Time was when the native Congolese, lazily living out his torpid life in a land where Nature in her luxuriance yielded him subsistence without the ennobling concomitant of his labour, avoided the great forests, the jungles, and the marshes of Equatorial Africa. He moved about to regions of easy access where the land afforded his indolence the greatest pleasure for the least responsibility. Explorers and the early builders of the Congo Free State often experienced great difficulty in preventing the desertion of their native carriers over a trackless course, such, for instance, as Stanley, Wissmann, De Brazza, cut out on their several expeditions. In short, the African Negro regarded his feet with such solicitude that he waited for the white man to show him the thickets and the fastnesses which contained those natural resources—rubber, oil, gum, ivory, nuts—which certain library philosophers and untravelled colonisers assert were the conscious property of the savage who neither knew of, nor cared for, their existence. Industry was not worth while to him who could supply his wants in idleness.

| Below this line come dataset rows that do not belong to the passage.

Relaxed structures: Pa-3 MgSe2(110) on Fm-3m RbI(110)

2 cells of MgSe2(110) on 3 of RbI(110), with [1-10] along [1-1-2]; the film is strained by −1.7% and −1.7% in the plane and +1.2% along its normal. The learned potential PET-MAD placed the film on the substrate, for up to three pairs of terminations. DFT then relaxed up to 6 Å on each side of the interface, with the rest of the substrate held and the rest of the film rigid, and the same atoms of each slab alone.

The interface (21 I, 32 Mg, 21 Rb and 64 Se atoms), relaxed in r2SCAN+rVV10:
138
Lattice="5.1726 7.3152 0 -10.3452 7.3152 0 0 0 50.4" pbc="T T F"
I -5.172 3.662 7.501
I 0.001 3.662 7.501
I -5.172 10.977 7.501
Rb 0.002 0 7.577
Rb -5.171 7.315 7.577
Rb 0.002 7.315 7.577
Rb -2.583 3.661 10.027
Rb 2.589 3.661 10.027
I -7.76 7.319 10.017
I -2.588 7.319 10.017
I 2.585 7.319 10.017
Rb -2.583 10.976 10.027
Rb 0 0 12.648
I -5.173 3.658 12.648
I 0 3.658 12.648
Rb -5.173 7.315 12.648
Rb 0 7.315 12.648
I -5.173 10.973 12.648
Rb -2.586 3.658 15.234
Rb 2.586 3.658 15.234
I -7.759 7.315 15.234
I -2.586 7.315 15.234
I 2.586 7.315 15.234
Rb -2.586 10.973 15.234
Rb 0 0 17.82
I -5.173 3.658 17.82
I 0 3.658 17.82
Rb -5.173 7.315 17.82
Rb 0 7.315 17.82
I -5.173 10.973 17.82
I -7.667 7.272 20.26
I 2.688 7.298 20.308
Rb -2.658 10.898 20.321
Rb 2.562 3.681 20.445
I -2.759 7.264 20.526
Rb -2.694 3.577 20.592
Rb 0.111 6.99 22.799
I -0.014 3.273 22.856
Rb -9.844 7.239 22.943
I -0.388 10.692 22.951
Rb -5.518 6.942 23.112
I 3.264 4.987 23.973
Se 2.297 8.794 24.746
Se -3.031 12.16 24.692
Se -2.385 5.192 25.565
Se -7.401 8.595 25.624
Se -5.121 9.366 25.556
Mg 1.343 3.536 25.667
Se -0.098 5.803 25.83
Mg -1.092 10.867 25.794
Mg 3.77 7.033 25.947
Mg -3.786 7.241 26.339
Se -4.266 13.069 26.536
Se 0.914 9.373 26.59
Se -0.482 2.011 26.959
Se -5.695 5.732 27.122
Mg -2.475 3.623 27.856
Mg -5.043 10.855 27.905
Se 2.677 4.114 27.987
Mg 0.176 7.205 28.04
Mg -7.705 7.276 27.974
Se -2.406 10.277 28.054
Se 2.704 6.476 28.165
Se -2.353 7.927 28.26
Se 0.66 1.36 28.972
Se -4.456 4.996 29.018
Se -0.635 5 29.342
Se -5.788 8.652 29.353
Se -2.618 2.169 30.281
Mg 1.404 3.551 30.321
Se -7.824 5.823 30.309
Se 0.342 8.646 30.333
Se -4.853 12.261 30.297
Mg -3.787 7.216 30.398
Mg 4.043 7.221 30.373
Mg -1.152 10.899 30.364
Se -1.724 5.779 31.305
Se -6.896 9.437 31.305
Se 2.157 5.779 31.671
Se -3.016 9.437 31.671
Se 0.117 0.542 32.643
Se 0.151 2.91 32.642
Mg -2.453 3.557 32.642
Se -5.056 4.199 32.643
Se -5.022 6.568 32.642
Mg -7.625 7.215 32.642
Mg 0.135 7.212 32.64
Mg -5.038 10.869 32.64
Se 3.285 4.987 33.607
Se -1.887 8.645 33.607
Se 1.991 8.647 33.981
Se -3.182 12.305 33.981
Mg 1.429 3.552 34.948
Se -2.272 4.971 34.95
Se -0.046 5.792 34.946
Mg -3.744 7.21 34.948
Mg 4.011 7.212 34.949
Se -7.445 8.628 34.95
Se -5.219 9.45 34.946
Mg -1.161 10.87 34.949
Se 0.863 9.437 35.917
Se -4.31 13.094 35.917
Se -0.429 2.122 36.283
Se -5.602 5.779 36.283
Mg -2.451 3.554 37.251
Se 2.703 4.199 37.254
Se 2.737 6.568 37.254
Mg -7.624 7.212 37.251
Mg 0.134 7.215 37.253
Se -2.47 7.857 37.254
Se -2.436 10.225 37.254
Mg -5.039 10.872 37.253
Se 0.692 1.35 38.24
Se -4.481 5.008 38.24
Se -0.616 4.999 38.533
Se -5.789 8.657 38.533
Se 0.327 8.654 39.441
Se -4.846 12.311 39.441
Se -2.6 2.073 39.502
Se -7.773 5.731 39.502
Mg 1.332 3.608 39.638
Mg -3.84 7.266 39.638
Mg 4.079 7.223 39.686
Mg -1.093 10.88 39.686
Se -1.71 5.88 40.473
Se -6.883 9.538 40.473
Se 2.288 5.755 41.091
Se -2.884 9.413 41.091
Mg -2.476 3.659 41.514
Mg -7.648 7.317 41.514
Mg 0.136 7.249 41.584
Mg -5.036 10.906 41.584
Se 0.047 2.943 41.924
Se -5.125 6.601 41.924
Se 0.156 0.547 42.006
Se -5.017 4.205 42.006
Se -1.683 8.461 42.929
Se -6.855 12.118 42.929

The strained slab of Pa-3 MgSe2(110) alone (32 Mg and 64 Se atoms), relaxed in r2SCAN+rVV10:
96
Lattice="5.1726 7.3152 0 -10.3452 7.3152 0 0 0 32" pbc="T T F"
Se 2.175 8.488 6.85
Se -3 12.14 6.85
Se -2.334 5.057 7.846
Se -0.034 5.758 7.762
Se -7.507 8.713 7.847
Se -5.207 9.416 7.761
Mg 3.951 7.218 8.197
Mg -1.221 10.877 8.198
Mg 1.332 3.549 8.276
Mg -3.84 7.209 8.276
Se 0.897 9.332 8.687
Se -4.276 12.989 8.687
Se -0.512 2.095 9.324
Se -5.684 5.754 9.324
Mg -2.552 3.636 10.122
Mg 0.145 7.139 10.087
Mg -7.725 7.293 10.123
Mg -5.028 10.796 10.087
Se 2.755 4.193 10.309
Se -2.417 7.852 10.31
Se 2.729 6.554 10.364
Se -2.444 10.213 10.365
Se 0.667 1.345 11.252
Se -4.505 5.003 11.252
Se -0.634 4.984 11.553
Se -5.807 8.641 11.553
Se -2.657 2.162 12.495
Se -7.83 5.82 12.495
Se 0.315 8.601 12.498
Se -4.858 12.258 12.498
Mg 1.396 3.562 12.569
Mg -3.777 7.219 12.569
Mg 4.02 7.215 12.601
Mg -1.152 10.873 12.601
Se -1.73 5.778 13.508
Se -6.903 9.436 13.508
Se 2.15 5.778 13.874
Se -3.022 9.436 13.874
Se 0.11 0.541 14.845
Se 0.144 2.909 14.845
Mg -2.459 3.556 14.844
Se -5.062 4.198 14.845
Se -5.029 6.567 14.845
Mg -7.632 7.214 14.844
Mg 0.128 7.211 14.842
Mg -5.044 10.868 14.842
Se 3.279 4.986 15.81
Se -1.894 8.644 15.81
Se 1.984 8.646 16.183
Se -3.188 12.304 16.183
Se -0.053 5.791 17.149
Se -5.225 9.449 17.149
Mg 1.422 3.551 17.15
Se -2.279 4.97 17.152
Mg -3.751 7.208 17.15
Mg 4.005 7.211 17.152
Se -7.451 8.627 17.152
Mg -1.168 10.869 17.152
Se 0.856 9.436 18.12
Se -4.317 13.093 18.12
Se -0.436 2.121 18.485
Se -5.609 5.778 18.485
Mg -2.458 3.553 19.454
Se 2.696 4.198 19.457
Se 2.73 6.567 19.456
Mg -7.631 7.211 19.454
Mg 0.127 7.214 19.456
Se -2.476 7.856 19.457
Se -2.442 10.224 19.456
Mg -5.045 10.871 19.456
Se 0.685 1.349 20.443
Se -4.487 5.007 20.443
Se -0.623 4.998 20.736
Se -5.795 8.656 20.736
Se 0.32 8.652 21.644
Se -4.852 12.31 21.644
Se -2.607 2.072 21.705
Se -7.779 5.73 21.705
Mg 1.326 3.607 21.841
Mg -3.847 7.265 21.841
Mg 4.073 7.221 21.889
Mg -1.1 10.879 21.889
Se -1.717 5.879 22.675
Se -6.889 9.537 22.675
Se 2.282 5.754 23.294
Se -2.891 9.412 23.294
Mg -2.482 3.658 23.717
Mg -7.655 7.316 23.717
Mg 0.13 7.248 23.787
Mg -5.043 10.905 23.787
Se 0.041 2.942 24.127
Se -5.132 6.6 24.127
Se 0.149 0.546 24.209
Se -5.023 4.204 24.209
Se -1.689 8.46 25.132
Se -6.862 12.117 25.132
Relaxed surfaces of FeTe2 (Pa-3)

Miller indices refer to the conventional cell with roughly a = 6.2 Å. A slab's termination, or an adsorbate's site, needn't be the most stable one. Unless it was free, the lattice is the bulk crystal's, which may come from another functional.

A (210) slab (16 Fe and 32 Te atoms), relaxed in r2SCAN:
48
Lattice="6.2771 0 0 0 14.0361 0 0 0 25.4888" pbc="T T F"
Te 3.633 12.109 8.095
Te 4.596 1.358 8.231
Te 5.822 5.146 8.161
Te 5.181 8.704 8.155
Te 1.348 0.505 8.364
Fe 2.997 9.802 8.722
Fe 0.221 2.923 8.805
Te 2.142 7.389 8.77
Te 2.577 3.822 8.914
Te 0.634 10.879 8.875
Fe 5.709 13.061 8.931
Fe 6.153 6.981 9.883
Fe 3.314 13.955 9.984
Te 3.876 6.614 10.949
Te 5.475 3.136 11.025
Te 3.895 10.126 10.98
Te 5.463 13.688 11.199
Fe 3.138 4.177 11.323
Fe 6.196 11.261 11.291
Te 2.328 1.738 11.632
Te 0.74 8.761 11.598
Te 0.793 5.316 11.711
Te 2.287 12.324 11.693
Fe 3.133 8.396 12.711
Fe 6.271 1.429 12.778
Te 3.931 4.509 13.778
Te 5.426 11.538 13.796
Te 3.878 1.064 13.891
Te 5.466 8.088 13.857
Fe 6.276 5.648 14.165
Fe 3.058 12.6 14.198
Te 2.324 10.173 14.29
Te 0.738 3.211 14.54
Te 2.336 6.689 14.464
Te 0.756 13.735 14.508
Fe 0.176 9.906 15.505
Fe 3.015 2.844 15.606
Te 5.716 6.003 16.575
Fe 2.571 10.8 16.558
Te 3.773 12.982 16.614
Te 5.281 2.436 16.719
Fe 3.359 6.902 16.684
Fe 6.135 0.023 16.767
Te 4.487 9.321 17.125
Te 2.042 1.121 17.334
Te 2.683 4.679 17.327
Te 1.457 8.467 17.258
Te 0.495 11.752 17.393

A (210) slab with O added as an adsorbate (16 Fe, 1 O and 32 Te atoms), relaxed in r2SCAN with the first 25 atoms held:
49
Lattice="6.2771 0 0 0 14.0361 0 0 0 25.4888" pbc="T T F"
Te 3.633 12.109 6.845
Te 5.822 5.146 6.911
Te 5.181 8.704 6.905
Te 4.596 1.358 6.981
Te 1.348 0.505 7.114
Te 2.142 7.389 7.52
Fe 2.997 9.802 7.472
Fe 0.221 2.923 7.555
Te 0.634 10.879 7.625
Te 2.577 3.822 7.664
Fe 5.709 13.061 7.681
Fe 6.153 6.981 8.633
Fe 3.314 13.955 8.734
Te 3.876 6.614 9.699
Te 3.895 10.126 9.73
Te 5.475 3.136 9.775
Te 5.463 13.688 9.949
Fe 6.196 11.261 10.041
Fe 3.138 4.177 10.073
Te 0.74 8.761 10.348
Te 2.328 1.738 10.382
Te 2.287 12.324 10.443
Te 0.793 5.316 10.461
Fe 6.271 1.429 11.528
Fe 3.133 8.396 11.461
Te 5.431 11.54 12.535
Te 3.885 1.07 12.617
Te 3.971 4.521 12.6
Te 5.471 8.069 12.68
Fe 0.052 5.613 12.924
Fe 3.064 12.622 12.915
Te 2.268 6.695 13.097
Te 2.337 10.185 13.069
Te 0.761 13.738 13.235
Te 0.76 3.176 13.258
Fe 3.04 2.807 14.318
Fe 0.162 9.966 14.307
Fe 2.58 10.849 15.33
Te 3.788 13.018 15.318
Te 5.268 2.406 15.449
Fe 6.136 0.055 15.486
Te 0.09 5.776 15.494
Fe 2.696 6.844 15.461
O 4.185 7.576 15.708
Te 4.598 9.682 15.983
Te 2.052 1.119 16.06
Te 2.493 4.464 16.167
Te 1.4 8.766 16.236
Te 0.522 11.862 16.224

A (210) slab with O added as an adsorbate (16 Fe, 1 O and 32 Te atoms), relaxed in r2SCAN with the first 25 atoms held:
49
Lattice="6.2771 0 0 0 14.0361 0 0 0 25.4888" pbc="T T F"
Te 3.633 12.109 6.845
Te 5.822 5.146 6.911
Te 5.181 8.704 6.905
Te 4.596 1.358 6.981
Te 1.348 0.505 7.114
Te 2.142 7.389 7.52
Fe 2.997 9.802 7.472
Fe 0.221 2.923 7.555
Te 0.634 10.879 7.625
Te 2.577 3.822 7.664
Fe 5.709 13.061 7.681
Fe 6.153 6.981 8.633
Fe 3.314 13.955 8.734
Te 3.876 6.614 9.699
Te 3.895 10.126 9.73
Te 5.475 3.136 9.775
Te 5.463 13.688 9.949
Fe 6.196 11.261 10.041
Fe 3.138 4.177 10.073
Te 0.74 8.761 10.348
Te 2.328 1.738 10.382
Te 2.287 12.324 10.443
Te 0.793 5.316 10.461
Fe 6.271 1.429 11.528
Fe 3.133 8.396 11.461
Te 3.937 4.51 12.514
Te 3.899 1.06 12.634
Te 5.457 8.081 12.608
Te 5.43 11.559 12.564
Fe 6.273 5.641 12.905
Fe 3.073 12.618 12.948
Te 2.308 10.177 13.027
Te 2.315 6.689 13.208
Te 0.77 3.203 13.274
Te 0.769 13.757 13.298
Fe 3.073 2.81 14.345
Fe 0.141 9.914 14.26
Te 5.674 5.951 15.34
Fe 2.499 10.751 15.304
Fe 3.292 6.943 15.419
Te 3.706 12.888 15.361
Te 5.328 2.594 15.461
Te 4.412 9.26 15.805
Fe 6.182 0.104 15.902
Te 1.385 8.455 16.047
Te 2.766 4.689 16.077
Te 2.203 1.164 16.152
Te 0.441 11.653 16.205
O 5.648 0.271 17.392

A (210) slab (16 Fe and 32 Te atoms), relaxed in r2SCAN with the first 25 atoms held:
48
Lattice="6.2771 0 0 0 14.0361 0 0 0 25.4888" pbc="T T F"
Te 3.633 12.109 6.845
Te 5.822 5.146 6.911
Te 5.181 8.704 6.905
Te 4.596 1.358 6.981
Te 1.348 0.505 7.114
Te 2.142 7.389 7.52
Fe 2.997 9.802 7.472
Fe 0.221 2.923 7.555
Te 0.634 10.879 7.625
Te 2.577 3.822 7.664
Fe 5.709 13.061 7.681
Fe 6.153 6.981 8.633
Fe 3.314 13.955 8.734
Te 3.876 6.614 9.699
Te 3.895 10.126 9.73
Te 5.475 3.136 9.775
Te 5.463 13.688 9.949
Fe 6.196 11.261 10.041
Fe 3.138 4.177 10.073
Te 0.74 8.761 10.348
Te 2.328 1.738 10.382
Te 2.287 12.324 10.443
Te 0.793 5.316 10.461
Fe 6.271 1.429 11.528
Fe 3.133 8.396 11.461
Te 5.388 11.533 12.539
Te 3.883 1.061 12.629
Te 3.987 4.523 12.594
Te 5.464 8.051 12.661
Fe 0.087 5.62 12.935
Fe 3.037 12.607 12.921
Te 2.32 6.726 13.142
Te 2.259 10.185 13.058
Te 0.748 13.726 13.245
Te 0.787 3.178 13.267
Fe 3.072 2.809 14.32
Fe 0.061 9.915 14.31
Fe 2.505 10.81 15.32
Te 5.3 2.408 15.447
Te 3.765 12.963 15.352
Fe 6.145 0.042 15.491
Te 0.164 5.791 15.492
Fe 2.751 6.988 15.496
Te 4.265 9.085 15.803
Te 2.071 1.108 16.059
Te 2.706 4.584 16.124
Te 0.425 11.793 16.179
Te 1.246 8.769 16.255
Relaxed structures: Ba4O3

In Ba4O3, one Ba atom in 16 was replaced by Ca, Sr or Cs. All runs used one cell of 28 atoms, in which the atoms and the lattice relaxed.

Ba4O3 (P-43m), relaxed in vdW-DF3-opt1 (Quantum ESPRESSO):
{"group": "P-43m", "cell": {"a": 6.017}, "sites": [["Ba", "4e", 0.2661, 0.2661, 0.7339], ["O", "3c", 0, 0.5, 0.5]]}

Ba4O3 (P-43m), relaxed in r2SCAN+D4 (our DFT code):
{"group": "P-43m", "cell": {"a": 6.045}, "sites": [["Ba", "4e", 0.2675, 0.2675, 0.7325], ["O", "3c", 0, 0.5, 0.5]]}

Ba4O3 (P-43m), relaxed in HISS (our DFT code):
{"group": "P-43m", "cell": {"a": 6.044}, "sites": [["Ba", "4e", 0.268, 0.268, 0.732], ["O", "3c", 0, 0.5, 0.5]]}

Ca substituting for Ba in Ba4O3 (P-43m), 1 in 16, relaxed in r2SCAN (our DFT code):
{"group": "R3m", "cell": {"a": 16.956, "c": 10.474}, "sites": [["Ba", "9b", 0.0004, 0.5002, 0.2318], ["Ba", "9b", 0.0766, 0.1532, 0.9263], ["Ba", "9b", 0.1786, 0.0893, 0.5873], ["Ba", "18c", 0.0097, 0.2503, 0.2558], ["Ca", "3a", 0, 0, 0.2281], ["O", "9b", 0.0748, 0.1496, 0.1704], ["O", "9b", 0.1666, 0.0833, 0.8325], ["O", "18c", 0.0822, 0.4133, 0.1654]]}

Ca substituting for Ba in Ba4O3 (P-43m), 1 in 16, relaxed in PBEsol (our DFT code):
{"group": "R3m", "cell": {"a": 16.75, "c": 10.341}, "sites": [["Ba", "9b", 0.0004, 0.5002, 0.7323], ["Ba", "9b", 0.0768, 0.1536, 0.4261], ["Ba", "9b", 0.1784, 0.0892, 0.0873], ["Ba", "18c", 0.0096, 0.2505, 0.7557], ["Ca", "3a", 0, 0, 0.7262], ["O", "9b", 0.0754, 0.1508, 0.6707], ["O", "9b", 0.1668, 0.0834, 0.3326], ["O", "18c", 0.0821, 0.4135, 0.6655]]}

Ca substituting for Ba in Ba4O3 (P-43m), 1 in 16, relaxed in r2SCAN+D4 (our DFT code):
{"group": "R3m", "cell": {"a": 16.911, "c": 10.442}, "sites": [["Ba", "9b", 0.0004, 0.5002, 0.7322], ["Ba", "9b", 0.0767, 0.1534, 0.4261], ["Ba", "9b", 0.1784, 0.0892, 0.0871], ["Ba", "18c", 0.0096, 0.2502, 0.7556], ["Ca", "3a", 0, 0, 0.7285], ["O", "9b", 0.0748, 0.1496, 0.6705], ["O", "9b", 0.1666, 0.0833, 0.3325], ["O", "18c", 0.0821, 0.4133, 0.6654]]}

Ca substituting for Ba in Ba4O3 (P-43m), 1 in 16, relaxed in HISS (our DFT code):
{"group": "R3m", "cell": {"a": 16.913, "c": 10.441}, "sites": [["Ba", "9b", 0.0003, 0.5001, 0.7318], ["Ba", "9b", 0.0766, 0.1532, 0.4259], ["Ba", "9b", 0.1787, 0.0893, 0.0874], ["Ba", "18c", 0.0099, 0.2506, 0.7559], ["Ca", "3a", 0, 0, 0.7286], ["O", "9b", 0.0751, 0.1502, 0.6699], ["O", "9b", 0.1666, 0.0833, 0.3325], ["O", "18c", 0.0822, 0.4135, 0.6656]]}

Ca substituting for Ba in Ba4O3 (P-43m), 1 in 16, relaxed in HSE06 (our DFT code):
{"group": "R3m", "cell": {"a": 16.933, "c": 10.451}, "sites": [["Ba", "9b", 0.0002, 0.5001, 0.7319], ["Ba", "9b", 0.0767, 0.1533, 0.4259], ["Ba", "9b", 0.1785, 0.0893, 0.0872], ["Ba", "18c", 0.0099, 0.2506, 0.756], ["Ca", "3a", 0, 0, 0.7284], ["O", "9b", 0.0752, 0.1503, 0.6699], ["O", "9b", 0.1666, 0.0833, 0.3326], ["O", "18c", 0.0823, 0.4136, 0.6656]]}

Sr substituting for Ba in Ba4O3 (P-43m), 1 in 16, relaxed in r2SCAN (our DFT code):
{"group": "R3m", "cell": {"a": 17.056, "c": 10.485}, "sites": [["Ba", "9b", 0.0001, 0.5, 0.7321], ["Ba", "9b", 0.0771, 0.1541, 0.4242], ["Ba", "9b", 0.1786, 0.0893, 0.088], ["Ba", "18c", 0.0108, 0.2531, 0.7559], ["O", "9b", 0.0794, 0.1588, 0.6683], ["O", "9b", 0.1667, 0.0833, 0.3327], ["O", "18c", 0.0827, 0.415, 0.6663], ["Sr", "3a", 0, 0, 0.7312]]}

Sr substituting for Ba in Ba4O3 (P-43m), 1 in 16, relaxed in PBEsol (our DFT code):
{"group": "R3m", "cell": {"a": 16.848, "c": 10.351}, "sites": [["Ba", "9b", 0.0001, 0.5, 0.7324], ["Ba", "9b", 0.0772, 0.1544, 0.4241], ["Ba", "9b", 0.1785, 0.0892, 0.0879], ["Ba", "18c", 0.0107, 0.2533, 0.7559], ["O", "9b", 0.0798, 0.1597, 0.6683], ["O", "9b", 0.1667, 0.0834, 0.3327], ["O", "18c", 0.0826, 0.4151, 0.6664], ["Sr", "3a", 0, 0, 0.7299]]}

Sr substituting for Ba in Ba4O3 (P-43m), 1 in 16, relaxed in vdW-DF3-opt1 (Quantum ESPRESSO):
{"group": "R3m", "cell": {"a": 16.931, "c": 10.405}, "sites": [["Ba", "9b", 0.0002, 0.5001, 0.7338], ["Ba", "9b", 0.0776, 0.1553, 0.4238], ["Ba", "9b", 0.1774, 0.0887, 0.0874], ["Ba", "18c", 0.0098, 0.2525, 0.7552], ["O", "9b", 0.0792, 0.1584, 0.6689], ["O", "9b", 0.1667, 0.0833, 0.3327], ["O", "18c", 0.0826, 0.4149, 0.6663], ["Sr", "3a", 0, 0, 0.7314]]}

Sr substituting for Ba in Ba4O3 (P-43m), 1 in 16, relaxed in r2SCAN+D4 (our DFT code):
{"group": "R3m", "cell": {"a": 17.011, "c": 10.455}, "sites": [["Ba", "9b", 0.0001, 0.5001, 0.2323], ["Ba", "9b", 0.0772, 0.1543, 0.9241], ["Ba", "9b", 0.1784, 0.0892, 0.5879], ["Ba", "18c", 0.0106, 0.253, 0.2558], ["O", "9b", 0.0794, 0.1588, 0.1683], ["O", "9b", 0.1666, 0.0833, 0.8327], ["O", "18c", 0.0826, 0.4149, 0.1663], ["Sr", "3a", 0, 0, 0.2315]]}

Sr substituting for Ba in Ba4O3 (P-43m), 1 in 16, relaxed in HISS (our DFT code):
{"group": "R3m", "cell": {"a": 17.007, "c": 10.453}, "sites": [["Ba", "9b", 0.0001, 0.5, 0.7319], ["Ba", "9b", 0.077, 0.1541, 0.4242], ["Ba", "9b", 0.1787, 0.0893, 0.0881], ["Ba", "18c", 0.0109, 0.2533, 0.7559], ["O", "9b", 0.0794, 0.1589, 0.6681], ["O", "9b", 0.1666, 0.0833, 0.3328], ["O", "18c", 0.0827, 0.4151, 0.6663], ["Sr", "3a", 0, 0, 0.7316]]}

Sr substituting for Ba in Ba4O3 (P-43m), 1 in 16, relaxed in HSE06 (our DFT code):
{"group": "R3m", "cell": {"a": 17.028, "c": 10.463}, "sites": [["Ba", "9b", 0, 0.5, 0.7321], ["Ba", "9b", 0.0771, 0.1542, 0.4241], ["Ba", "9b", 0.1786, 0.0893, 0.088], ["Ba", "18c", 0.0109, 0.2533, 0.7559], ["O", "9b", 0.0796, 0.1591, 0.668], ["O", "9b", 0.1666, 0.0833, 0.3327], ["O", "18c", 0.0827, 0.4151, 0.6664], ["Sr", "3a", 0, 0, 0.7314]]}

Cs substituting for Ba in Ba4O3 (P-43m), 1 in 16, spin-polarized, relaxed in r2SCAN (our DFT code):
{"group": "R3m", "cell": {"a": 17.252, "c": 10.457}, "sites": [["Ba", "9b", 0.0783, 0.1565, 0.4235], ["Ba", "9b", 0.1667, 0.3334, 0.0663], ["Ba", "9b", 0.1768, 0.0884, 0.091], ["Ba", "18c", 0.0132, 0.2601, 0.7543], ["Cs", "3a", 0, 0, 0.743], ["O", "9b", 0.0955, 0.1909, 0.6583], ["O", "9b", 0.1669, 0.0835, 0.3341], ["O", "18c", 0.0021, 0.2471, 0.0019]]}

Cs substituting for Ba in Ba4O3 (P-43m), 1 in 16, spin-polarized, relaxed in PBEsol (our DFT code):
{"group": "R3m", "cell": {"a": 17.035, "c": 10.32}, "sites": [["Ba", "9b", 0.0002, 0.5001, 0.2342], ["Ba", "9b", 0.0782, 0.1564, 0.9224], ["Ba", "9b", 0.1775, 0.0888, 0.5913], ["Ba", "18c", 0.0129, 0.2596, 0.2543], ["Cs", "3a", 0, 0, 0.2426], ["O", "9b", 0.0952, 0.1904, 0.1571], ["O", "9b", 0.1677, 0.0838, 0.8349], ["O", "18c", 0.0022, 0.2479, 0.502]]}

Cs substituting for Ba in Ba4O3 (P-43m), 1 in 16, spin-polarized, relaxed in r2SCAN+D4 (our DFT code):
{"group": "R3m", "cell": {"a": 17.203, "c": 10.429}, "sites": [["Ba", "9b", 0.0784, 0.1567, 0.9232], ["Ba", "9b", 0.1668, 0.3335, 0.5668], ["Ba", "9b", 0.1764, 0.0882, 0.5907], ["Ba", "18c", 0.0129, 0.26, 0.2543], ["Cs", "3a", 0, 0, 0.2434], ["O", "9b", 0.0954, 0.1908, 0.1583], ["O", "9b", 0.1669, 0.0834, 0.834], ["O", "18c", 0.0021, 0.2471, 0.5019]]}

The State, on the other hand, has not only taught the native Congolese the enlightening influence of honest labour, it has set him an example of colonial industry the like of which can not be found in the possessions of any other European Power. It built its railways where the engineering skill of its more powerful neighbours predicted failure; it sought the hidden treasure of a vast domain with routes and transport services which, in part, account for prosperity which others observe with manifest envy. Not content with these, it has lately penetrated the forests with wide avenues, hundreds of miles long, upon which to operate an automobile service. On this subject Vice-Governor-General Fuchs says:

The Government has also given attention to the construction of routes for motor cars; two chief routes of this kind are being constructed.

The first in the Uelle between Redjaf and Ibembo. It will be about 1250 kilometres in length, of which, according to the latest information furnished, 400 kilometres are now open to use. Experiments are being made there by means of three steam waggons.

The second starts from Songololo, a station on the railway from Matadi to the Pool, and proceeds to Popokabaka on the river Kwango.

Routes destined for transport by waggons are, besides, in course of construction, and in some parts of the territory are sufficiently advanced to permit of transport by oxen, particularly in the Uelle, Katanga, and Manyema. The Mahagi-Irumu route is working for a length of 165 kilometres; eleven large villages are now established along this route, at distances of from 13 to 16 kilometres from each other.